Perhaps most concerningly, it confronts a grim demographic outlook: according to the World Health Organization, Taiwan transitioned in 2018 from being an “aging society” to an “aged society,” the latter being defined as one in which individuals 65 and over constitute 14 percent or more of the population. It is forecast to be a “super-aged society” by 2026, when the aforementioned segment will have surpassed 20 percent.

Taipei is contemplating various measures to mitigate these trends. Foreign care workers, for example, are presently allowed to stay in Taiwan for a maximum of 12 years; the Legislative Yuan is considering a bill that would classify them as “skilled technicians” who are permitted to reside in Taiwan permanently. [1] Taipei is also working to enhance its automation capacity, with “smart machinery” serving as one of the Tsai administration’s five priority industries for development. In addition, a 2017 survey by the International Federation of Robotics found that Taiwan had the tenth highest “robot density” in the world.

The extent to which Taiwan’s many efforts will assuage anxieties about doing business there is unclear: according to a January 2019 survey by the American Chamber in Taipei, only 45.8 percent of polled members stated that they were very or somewhat confident about Taiwan’s economic outlook in 2019, down nearly ten percentage points from 2018. The longer US-China trade tensions persist, the more likely such concerns will calcify.
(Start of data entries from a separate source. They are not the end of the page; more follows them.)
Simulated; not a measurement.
{"formula": "SrCl2", "space_group": "Fm-3m", "property": "the optical frequencies, with the atoms that move in each", "method": {"name": "lattice dynamics at Γ, starting from the crystal as relaxed in PBE+D3", "program": "our DFT code", "run_in": "PBE+D3", "as_run": ["Our DFT code calculated the vibrations at Γ by perturbation theory in PBE+D3, for the relaxed crystal."], "in_general": "The harmonic frequencies at the zone centre of the primitive cell are calculated in the ground state's own method and magnetic order, for a metal or an insulator. They leave out the longitudinal shift, anharmonicity and the rest of the zone, so they can't show that a crystal is stable. Against 15 or more crystals' measurements, r²SCAN's and HSE06's highest frequency was typically 2 or 3% off, more if soft. Our DFT code gives the force constants, or VASP the forces on displaced atoms, from which our own scripts take them. The scripts impose the crystal's symmetry and the acoustic sum rule, and find the modes."}, "notes": ["Our DFT code calculated the vibrations at Γ by perturbation theory in PBE+D3, for the relaxed crystal."], "values": {"lowest_optical_vibration_at_Γ_in_cm⁻¹": 139, "highest_vibration_at_Γ_without_the_longitudinal_shift_in_cm⁻¹": 182}, "structure": {"cell": {"a": 6.958}, "sites": [["Sr", "4a", 0, 0, 0], ["Cl", "8c", 0.25, 0.25, 0.25]], "relaxed_in": "PBE+D3", "starting_structure": "a measured one from the Crystallography Open Database"}, "notes_on_the_results": {"notes": ["Optical vibrations at Γ in cm⁻¹, each with the element that has the largest share of its kinetic energy: 139 (×3, 55% Cl), 182 (×3, 100% Cl). In a polar crystal these are the transverse frequencies.", "Each element's frequency in cm⁻¹, if one of its atoms moved in every primitive cell, all in step, with the other atoms held, as a root mean square over sites and directions: Sr 93 and Cl 148. The root mean square of all the frequencies at Γ, with the three acoustic ones as zero, is 132 cm⁻¹."]}, "run_times": {"this_calculation": ["Our DFT code, PBE+D3 DFPT Γ-point phonons with their ground state (3 atoms, 5×5×5 k-mesh): 7 s on 4 vCPUs (Intel Xeon)."]}}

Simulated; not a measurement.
{"formula": "Ba6Ag2Al", "space_group": "Immm", "property": "Bader charges", "method": {"name": "r²SCAN, with Bader's analysis of the density", "program": "our DFT code", "known_error": "In our tests on over 100 crystals, our DFT code's and VASP's mean charges of an element differed by 0.01 e in the median, and by about 0.3 e at most, in perchlorates, where our DFT code's match a calculation with all the electrons."}, "notes": ["Sites are numbered by element in the order of the structure's list, and are given only where an element's atoms differ by 0.05 e or more.", "A Bader charge is not an oxidation state: in a salt it's usually smaller, and in an alloy it also counts how the atoms share the space.", "Our own script averages the atoms' charges, and gives any maximum of the density on a bond between two like atoms of a non-metal or metalloid to those atoms.", "Electrons between the atoms, as in an electride, count as an atom's unless the density has a maximum there.", "The remaining notes are on the crystal's structure and ground state.", "r²SCAN can give a metal moments that are too large, or that the real one lacks, and can choose the wrong order."], "structure": {"cell": {"a": 11.037, "b": 11.853, "c": 12.053}, "sites": [["Ba", "8l", 0, 0.323, 0.2466], ["Ba", "8m", 0.1899, 0, 0.1598], ["Ba", "8n", 0.2745, 0.3305, 0], ["Ag", "4g", 0, 0.1807, 0], ["Ag", "4i", 0, 0, 0.3823], ["Al", "2b", 0, 0.5, 0.5], ["Al", "2d", 0.5, 0, 0.5]], "relaxed_in": "r²SCAN", "starting_structure": "a guess, made by putting other elements into a known structure and scaling its cell"}, "values": {"mean_charges_e": {"Ba": 0.84, "Ag": -1.36, "Al": -2.04}, "charges_of_unlike_sites_e": {"Ba1": 0.77, "Ba2": 0.87, "Ba3": 0.89, "Ag1": -1.42, "Ag2": -1.29, "Al1": -2.14, "Al2": -1.95}, "mean_basin_volumes_Å3": {"Ba": 39.7, "Ag": 43.0, "Al": 62.4}, "electrons_outside_the_atoms_per_formula_unit": 0.3}, "ground_state": {"method": "r²SCAN", "program": "our DFT code", "energy_above_hull_meV_per_atom": 23, "magnetic_order": "ferromagnetic"}, "notes_on_the_results": {"notes": ["The density has maxima away from the nuclei, whose 0.30 electrons per formula unit belong to no atom.", "The remaining notes are on the crystal's structure and ground state.", "Another structure of this formula, one from Alexandria in space group Fmmm, lies 8 meV per atom below the crystal."]}, "run_times": {"this_property": ["Our DFT code, r²SCAN single point with Bader charges, 2 runs (18 atoms, 108 k-points, spin-polarised): 7.0 to 15 min each on 16 vCPUs (Intel Xeon)."]}}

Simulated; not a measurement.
{"formula": "LiYb(CN2)2", "space_group": "Pbcn", "property": "band gap", "method": {"name": "HSE06, without phonons or spin–orbit coupling", "program": "dft", "known_error": "We have no test on such magnets, and in our tests on 44 magnetic insulators of 3d metals HSE06 missed the measured gap by 0.7 eV on average."}, "notes": ["The least direct gap is taken within one spin.", "HSE06's band edges were sought on its k-mesh, at points where the ground state's bands lie at or near their edges, and where its own levels pointed to a narrower gap. So a place that symmetry doesn't fix is usually taken from those bands, and is only rough.", "Spin–orbit coupling, which is left out, splits a partly filled f shell, and may change this gap markedly.", "Coordinates of k are in the reciprocal axes of the conventional cell.", "The remaining notes are on the crystal's structure and ground state.", "r²SCAN binds trivalent Yb too weakly, by about 0.6 eV for each Yb atom beyond its usual error, and divalent YbCl₂ by 0.4, in our tests against measurement. It also puts Yb's filled 4f levels too high, which narrows the gap of a compound of divalent Yb or closes it.", "r²SCAN can choose the wrong magnetic order, or give one to a crystal that really has none."], "caution": "The crystal's structure or ground state is in some doubt; see the notes after the results.", "values": {"band_gap_eV": 2.97, "gap_type": "between opposite spins", "valence_top_at": "Γ", "conduction_bottom_at": "near k = (0, 0.11, 0)", "least_direct_gap_eV": 2.99, "least_direct_gap_at": "Γ", "band_gap_with_spin_orbit_eV": null, "sizes_of_the_largest_moments_within_atomic_spheres_μB": {"Yb": 0.98}}, "structure": {"cell": {"a": 9.807, "b": 6.863, "c": 5.988}, "sites": [["Li", "4c", 0, 0.108, 0.25], ["Yb", "4c", 0, 0.6376, 0.25], ["C", "8d", 0.2478, 0.1142, 0.5792], ["N", "8d", 0.1241, 0.1205, 0.5845], ["N", "8d", 0.1265, 0.3929, 0.0739]], "relaxed_in": "r²SCAN", "starting_structure": "a calculated one from the Materials Project"}, "ground_state": {"method": "r²SCAN", "program": "dft", "energy_above_hull_meV_per_atom": 0, "band_gap_eV": 0.21, "band_gap_with_spin_orbit_eV": 0.2, "magnetic_order": "ferromagnetic", "kind_of_order_is_decided_in_this_method": false}, "notes_on_the_results": {"notes": ["The valence top is in the majority spin, and the conduction bottom in the other.", "At their nearest, the two edges' k-points lie 0.10 Å⁻¹ apart.", "HSE06 with spin–orbit coupling isn't set up here for magnets. The change that the coupling makes in r²SCAN would leave a gap of 2.96 eV, but what it does to this partly filled shell there needn't hold in HSE06.", "The remaining notes are on the crystal's structure and ground state.", "Learned potentials relaxed some other structures of this formula and put them higher, and DFT didn't calculate them, so one may still be lower.", "The magnetic order is undecided, since the lowest states are too close to rank with confidence.", "The gap depends on the order: in r²SCAN and on the same k-points, another state, with opposed spins and no net moment, has a gap that is 0.09 eV wider.", "A distortion to a lower symmetry shifts atoms by up to 0.07 Å, which is averaged out in the structure that is given."]}, "run_times": {"this_property": ["HSE06 single point with band energies, 2 runs (32 atoms, 24 k-points, spin-polarised): 58 min (bands at 4 k-points) and 72 min (bands at 6 k-points) on 16 vCPUs (AMD EPYC)."]}}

It is too early to render definitive judgments on the question that motivates this paper. Given the duration and complexity of contemporary economic relations between the United States and China, any recalibration thereof could take years, if not decades, to resolve itself, with global reverberations. It would be a fool’s errand to try and predict the form that an economic “new normal” between the two giants might take; candidly, it would be risky to presume with any confidence what even the coming months might entail. If Washington and Beijing reach a trade détente in the short term, for example—say, before America’s next presidential elections, in November 2020—Taipei might be able to avoid incurring the costs of long-term supply-chain restructuring, thereby rendering moot much of this paper’s speculation. Or, if the next global recession that occurs is “made in China,” Taiwan may be able to make more headway in disentangling its economy from that of the mainland and persuading prominent global companies to accept the short- to medium-run costs of leaving China.

Despite the aforementioned uncertainties, Taiwan would be remiss to indulge in schadenfreude over China’s competitive woes; given its extant economic dependence on the mainland, its economic fortunes are likely to mirror those of the latter. S&P credit analyst Raymond Hsu explained in a recent report that “[a] slowdown in China’s economic engine could affect almost all of Taiwan’s top corporates, given their trade reliance on China and the importance of global demand for the products they manufacture in and export from China.”

This paper suggests at least three core questions to keep in mind as the economic relationship between Washington and Beijing evolves. First, how quickly will Taiwan be able to diversify away from China as an export destination? Second, how quickly will Taiwan be able to boost its domestic competitiveness? Third, how competitive will Taiwan prove relative to other emerging manufacturing hotspots, such as Vietnam? Whatever the answers to these questions may be, there is little dispute that adjusting to US-China trade tensions will be as imperative as it is vexing for the dynamic island caught in the middle.

The main point: The ongoing trade conflict between the United States and the PRC has presented Taiwan with a number of valuable opportunities to disentangle its economy from that of China. However, Taiwan’s countless economic ties with China could make this process difficult or even impossible. While the long-term impacts of the US-China trade conflict for the Taiwanese economy remain unclear, it is evident that the clash will have significant consequences for the future of the island.

[1] This information comes from a meeting with a government official that took place during CSIS’s 2019 Taiwan-US Policy Program.